Politicians keep finger on pulse of city groups
Neighborhood associations' influence can be seen in the attention given by City Council members.
By RON MATUS, Times Staff Writer
© St. Petersburg Times
published April 18, 2003
There was a time, not long ago, when the city's leading neighborhood group considered itself lucky to get a visit from a single City Council member.
"We weren't taken seriously," said Steve LaBour, a former president of Tampa Homeowners, an Association of Neighborhoods.
Those days are long gone.
On April 9, six council members showed up for an association meeting.
Before 80 people in the Seminole Heights Garden Center, they listened to neighborhood representatives spell out their hopes, then offered advice on how the groups can become even more influential.
Compliments were frequent. So were good-natured jokes.
Neighborhood leaders know they have a receptive ear. Two council members, Rose Ferlita and incoming member John Dingfelder, are former neighborhood association presidents.
Last month, voters returned Ferlita, Gwen Miller, Mary Alvarez, Shawn Harrison and Linda Saul-Sena to the seven-member board, and elected newcomers Dingfelder and Kevin White.
Only Harrison missed the April 9 meeting.
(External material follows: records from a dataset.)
ReMo3Se8 (space group Imm2) by rev-vdW-DF2 -> formation energy -0.5 eV per atom
Zn3SSeTe (space group P3m1) by Stillinger-Weber (force field) (remark: without LO-TO splitting) -> highest zone-center phonon 441 cm⁻¹
ReO3 (space group P6322), +3% biaxial strain in the (0001) plane by DFT (r2SCAN) -> density of states within about 0.2 eV of the Fermi level 0.211 states/eV per atom, energy relative to the unstrained cell 20.18 meV/atom, mean in-plane stress, positive in tension 9.417 GPa
ThGa2 (space group I41/amd), +1.6% biaxial strain in the (001) plane by DFT (r2SCAN) -> lowest optical phonon at the zone centre (negative if imaginary) 52.31 cm⁻¹
trigonal Mn2PBr (space group P3m1) by LDA (VWN) -> magnetic moment 0.1 μB per atom
HfTi5N6 (space group P-6m2) by MACE-MPA-0 (machine-learned potential) -> elastic constant C44 132.4 GPa
monoclinic tungsten molybdenum sulfide (WMo2S6) (space group Cm), -1.5% uniaxial strain along [010] by HSE06@PBE -> calculated smallest direct gap 2.113 eV
BN (space group P-6m2) by rev-vdW-DF2 -> volume 9 Å³ per atom; vs measured: BN (F-43m): volume = 5.91 Å³/atom (diffraction)
tetragonal copper gallium telluride (CuGaTe2) (space group I41/amd) by PBEsol+D3(BJ) (remark: doubtful: it includes the strain energy of another functional's geometry) -> energy relative to the I-42d structure 72.17 meV/atom
titanium bromide (TiBr2), atomically thin sheet by r²SCAN+rVV10 -> ionization energy 4.6 eV
hexagonal MoSeTe (space group P-6m2), +3.6% biaxial strain in the (0001) plane by GW (G0W0 from LDA) (remark: doubtful: the step to a band edge, which was taken from another method's bands, may not hold here) -> calculated band gap 0.2 eV
orthorhombic Pt3Zn3Bi2 intermetallic (space group Pmm2) by PET-OMat-S (machine-learned potential) -> volume 19 Å³ per atom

At the HSE06 at r2SCAN's lattice level, In on Ga's site next to interstitial H in β-Ga2O3 (space group C2/m) (charge +1, at a 6-fold site of Ga, C1 symmetry, local vibrational mode: the 2nd highest of 3, a bend or wag of H across its bond to O) shows a harmonic frequency calculated in the 80-atom host supercell with one k-point of 1210 cm⁻¹.
According to ωB97M-V/SMD//B3LYP-D4, the aqueous oxidation of the Ge-Ge bond of GeH(SiH3)2-GeH3 (a cluster model of SiGe) by HO2⁻ (multistep oxidation in 1 M etchant with 3 extra explicit solvent waters) (remark: this method missed its lab check; ωB97M-V's barriers for Ge and SiGe are far above those from measured etch rates) has a maximum Gibbs energy rise from the reactants or any minimum to a later transition state at 25 °C of 115.7 kJ/mol, a log10 of the Eyring rate constant per bond (s⁻¹) at 25 °C and 1 M etchant of -7.5 and a common logarithm of the per-bond second-order rate constant k2 in L mol⁻¹ s⁻¹ (Eyring theory, 25 °C, infinite dilution) of -7.5.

The new council is expected to be as pro-neighborhood as the last one, which won rave reviews from those pushing for speed bumps and beefed-up code enforcement.
Until a few years ago, council members rarely, if ever, came to Port Tampa Civic Association meetings, said Jill Buford, the association's president. Now they visit all the time.
The last council was also more likely than previous ones to side with neighborhoods on zoning and development issues, she said. Last month, the council told a developer he must meet with the Port Tampa group before it would consider his request.
"I think they were just more willing to help," Buford said.
The new council will strive to get even more information to neighborhood groups so they can make better decisions, said Linda Saul-Sena, the council's new chairman.
"We're going to communicate better," she promised.
In the meantime, neighborhoods can help the council and themselves, Dingfelder said.
Council decisions must be based on "competent, substantial evidence" to withstand court challenges, he said. Translation: "Get your facts in line."
It's not enough to say, "We really don't like it, we really don't want it," Dingfelder said.